### [Your objective]
In the passage about the wording journalists use when reporting on immigration, which committee of the Society for Professional Journalists does Leo Laurence belong to?

In keeping with the Left’s ambitious agenda to disassociate the word “illegal” with anything “immigrant”, the Society for Professional Journalists (SPJ) and specifically, their Diversity Committee, has set out on a mission to replace the terms “illegal immigrant” and “illegal alien” with the more politically correct “undocumented worker” or “undocumented person”, with regards to how journalists report on immigration matters.

 

Claiming that the change is not related to “political correctness”, Leo Laurence, of SPJ’s Diversity Committee, argues that the very terms “illegal immigrant” and “illegal alien” are unconstitutional in that “the only person who can properly say that someone is doing something illegally is a judge; not a journalist or politician or anti-immigrant advocate.”

 

Apparently ignoring the irony that only a judge has the authority to label something “unconstitutional”, and not a journalist, Mr. Laurence continues his argument, claiming that the terms “illegal immigrant” and  “more offensively: ‘illegal aliens’” are derogatory in nature, and offensive to Latin-Americans. Whether or not something is offensive is up to each individual person however, Title 8 of the Code of Federal Regulations (which pertains to immigration law), and the Immigration and Nationality Act, both use the term “alien” in defining a noncitizen. Both also use the words “illegal” and “immigrant”. Given that both have stood up to legal, and constitutional, muster, I’m fairly comfortable using the word “illegal” when describing a person who enters this country without the proper authorization to do so.

 

Going one step further, Mr. Laurence would prefer that, if a journalist continues to use the more offensive terms in their writings that they preface it with “alleged” or “suspected”, much in the same fashion that most journalists report on crime. The problem, of course, is that more often than not, articles related to crime in which the words “alleged” or “suspected” are used are generally specific to a single suspect who has only been charged with a crime, and not found guilty of it. Normally, the suspect is named, and includes other identifying characteristics, such as age or employment. Most articles related to immigration are more broad in nature, and do not contain specific “suspect” information. With that said, a simple fact remains that any person who enters this country without proper authorization has done so illegally and, when written in broad terms, no single person is being found guilty by a journalist; the journalist is simply pointing out the obvious.

 

Mr. Laurence lacks even basic logic in his argument, and it serves no purpose other than trying to further widen the gap between “illegal” and “immigration”, with “illegal” carrying a very harsh tone and “undocumented” conveying the sense that the immigrant simply forgot their greencard at home. The more the Leftist media can soften the tone on immigration, the greater the likelihood that more and more Americans will begin to erroneously believe that illegal immigration is not a serious matter. As more and more people begin to read the nicer, and more politically correct word “undocumented”, so too will their attitudes begin to change, allowing Congress and the President the opportunity to make serious reforms to immigration with little political fallout.

### [Raw data]
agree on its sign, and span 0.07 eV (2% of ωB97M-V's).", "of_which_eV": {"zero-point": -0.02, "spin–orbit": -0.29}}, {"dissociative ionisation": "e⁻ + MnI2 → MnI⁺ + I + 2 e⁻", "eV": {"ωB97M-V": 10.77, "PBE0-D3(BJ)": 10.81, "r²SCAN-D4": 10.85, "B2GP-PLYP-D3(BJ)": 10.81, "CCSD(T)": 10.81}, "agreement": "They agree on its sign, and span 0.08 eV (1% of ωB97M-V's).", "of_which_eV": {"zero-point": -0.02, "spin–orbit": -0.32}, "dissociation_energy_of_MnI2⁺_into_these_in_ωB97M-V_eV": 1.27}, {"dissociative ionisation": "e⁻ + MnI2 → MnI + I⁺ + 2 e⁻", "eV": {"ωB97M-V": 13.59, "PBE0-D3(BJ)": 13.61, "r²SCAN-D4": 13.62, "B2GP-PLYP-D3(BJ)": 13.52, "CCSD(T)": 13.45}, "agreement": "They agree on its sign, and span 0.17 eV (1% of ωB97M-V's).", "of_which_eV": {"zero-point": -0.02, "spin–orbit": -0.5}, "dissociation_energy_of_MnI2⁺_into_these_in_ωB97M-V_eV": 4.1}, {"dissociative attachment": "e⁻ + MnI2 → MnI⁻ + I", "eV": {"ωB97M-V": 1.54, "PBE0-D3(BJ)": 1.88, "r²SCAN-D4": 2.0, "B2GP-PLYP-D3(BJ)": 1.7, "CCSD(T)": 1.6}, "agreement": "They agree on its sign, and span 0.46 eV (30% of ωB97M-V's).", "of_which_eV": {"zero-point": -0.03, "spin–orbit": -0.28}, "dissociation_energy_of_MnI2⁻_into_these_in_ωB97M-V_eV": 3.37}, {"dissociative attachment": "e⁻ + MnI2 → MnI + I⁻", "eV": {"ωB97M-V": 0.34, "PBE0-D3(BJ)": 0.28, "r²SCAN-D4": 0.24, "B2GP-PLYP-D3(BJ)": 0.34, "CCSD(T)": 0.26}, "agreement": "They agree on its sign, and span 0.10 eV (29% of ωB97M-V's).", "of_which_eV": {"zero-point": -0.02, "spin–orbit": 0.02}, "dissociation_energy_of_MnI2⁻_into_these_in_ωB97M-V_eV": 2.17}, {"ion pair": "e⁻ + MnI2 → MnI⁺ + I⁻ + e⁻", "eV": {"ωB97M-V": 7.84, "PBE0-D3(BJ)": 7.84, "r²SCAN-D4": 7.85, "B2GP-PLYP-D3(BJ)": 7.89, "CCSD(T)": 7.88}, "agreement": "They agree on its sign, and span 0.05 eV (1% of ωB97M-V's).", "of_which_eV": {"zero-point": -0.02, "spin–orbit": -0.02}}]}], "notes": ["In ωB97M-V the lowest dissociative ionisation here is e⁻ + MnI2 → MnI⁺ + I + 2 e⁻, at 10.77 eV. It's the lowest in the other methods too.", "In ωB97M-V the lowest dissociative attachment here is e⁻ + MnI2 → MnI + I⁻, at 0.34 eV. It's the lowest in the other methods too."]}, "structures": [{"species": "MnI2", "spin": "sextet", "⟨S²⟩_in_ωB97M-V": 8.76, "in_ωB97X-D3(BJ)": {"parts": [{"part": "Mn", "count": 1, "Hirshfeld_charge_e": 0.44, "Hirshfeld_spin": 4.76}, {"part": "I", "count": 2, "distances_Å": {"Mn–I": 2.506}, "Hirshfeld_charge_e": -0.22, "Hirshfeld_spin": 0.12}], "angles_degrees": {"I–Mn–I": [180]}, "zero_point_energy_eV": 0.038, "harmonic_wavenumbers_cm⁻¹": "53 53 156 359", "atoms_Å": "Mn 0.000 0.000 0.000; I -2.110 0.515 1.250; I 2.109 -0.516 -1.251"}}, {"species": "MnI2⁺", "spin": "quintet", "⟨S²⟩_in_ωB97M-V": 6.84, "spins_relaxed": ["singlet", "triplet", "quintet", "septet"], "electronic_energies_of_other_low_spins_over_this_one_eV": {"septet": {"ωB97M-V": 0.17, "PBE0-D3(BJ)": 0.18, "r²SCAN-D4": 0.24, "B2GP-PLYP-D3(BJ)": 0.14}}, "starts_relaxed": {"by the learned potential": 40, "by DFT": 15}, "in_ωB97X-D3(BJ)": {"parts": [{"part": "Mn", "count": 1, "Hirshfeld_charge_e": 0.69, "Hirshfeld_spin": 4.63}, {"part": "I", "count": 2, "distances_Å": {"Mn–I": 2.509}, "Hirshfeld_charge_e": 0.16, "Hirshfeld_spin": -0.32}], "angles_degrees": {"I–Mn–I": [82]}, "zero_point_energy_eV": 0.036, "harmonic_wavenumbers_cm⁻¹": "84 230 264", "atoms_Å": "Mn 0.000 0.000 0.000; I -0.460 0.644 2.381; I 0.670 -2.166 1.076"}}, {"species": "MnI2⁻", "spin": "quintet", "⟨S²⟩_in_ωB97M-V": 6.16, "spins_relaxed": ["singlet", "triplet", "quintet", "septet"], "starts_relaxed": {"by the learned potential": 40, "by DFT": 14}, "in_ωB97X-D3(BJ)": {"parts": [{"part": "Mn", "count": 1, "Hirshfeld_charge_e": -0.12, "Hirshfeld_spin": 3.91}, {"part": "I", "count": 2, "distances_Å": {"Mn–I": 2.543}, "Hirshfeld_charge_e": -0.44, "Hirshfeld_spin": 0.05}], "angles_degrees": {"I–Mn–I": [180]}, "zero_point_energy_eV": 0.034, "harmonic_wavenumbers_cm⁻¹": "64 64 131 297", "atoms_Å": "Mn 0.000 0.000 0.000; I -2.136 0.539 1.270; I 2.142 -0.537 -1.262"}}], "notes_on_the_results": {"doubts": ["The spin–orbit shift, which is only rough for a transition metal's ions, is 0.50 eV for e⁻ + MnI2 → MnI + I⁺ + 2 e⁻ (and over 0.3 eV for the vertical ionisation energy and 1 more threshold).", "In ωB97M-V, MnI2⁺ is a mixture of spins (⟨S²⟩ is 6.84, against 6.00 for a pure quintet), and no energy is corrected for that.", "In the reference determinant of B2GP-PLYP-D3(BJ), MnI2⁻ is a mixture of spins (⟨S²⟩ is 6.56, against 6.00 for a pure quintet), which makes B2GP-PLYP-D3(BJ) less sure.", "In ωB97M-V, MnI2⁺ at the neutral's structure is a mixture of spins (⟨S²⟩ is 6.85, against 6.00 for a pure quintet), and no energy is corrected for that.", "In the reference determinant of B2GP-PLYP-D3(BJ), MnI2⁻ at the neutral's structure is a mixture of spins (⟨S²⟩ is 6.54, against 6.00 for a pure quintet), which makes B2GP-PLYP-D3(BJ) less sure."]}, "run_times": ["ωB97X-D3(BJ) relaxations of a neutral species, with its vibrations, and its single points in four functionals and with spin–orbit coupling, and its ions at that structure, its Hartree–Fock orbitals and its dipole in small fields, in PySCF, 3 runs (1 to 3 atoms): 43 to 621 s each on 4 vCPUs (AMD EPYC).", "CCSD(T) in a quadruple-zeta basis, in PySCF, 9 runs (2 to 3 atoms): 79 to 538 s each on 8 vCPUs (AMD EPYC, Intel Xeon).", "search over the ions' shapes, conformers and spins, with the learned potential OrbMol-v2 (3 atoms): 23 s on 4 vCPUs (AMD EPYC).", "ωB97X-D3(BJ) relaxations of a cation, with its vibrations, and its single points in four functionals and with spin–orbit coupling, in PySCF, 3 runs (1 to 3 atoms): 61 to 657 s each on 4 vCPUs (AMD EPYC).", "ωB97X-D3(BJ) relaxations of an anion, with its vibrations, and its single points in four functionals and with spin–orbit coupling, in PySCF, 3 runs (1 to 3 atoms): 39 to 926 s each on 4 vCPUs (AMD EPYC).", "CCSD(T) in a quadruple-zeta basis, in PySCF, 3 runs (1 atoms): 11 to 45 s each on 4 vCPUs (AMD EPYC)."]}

### [Response box]
The Diversity Committee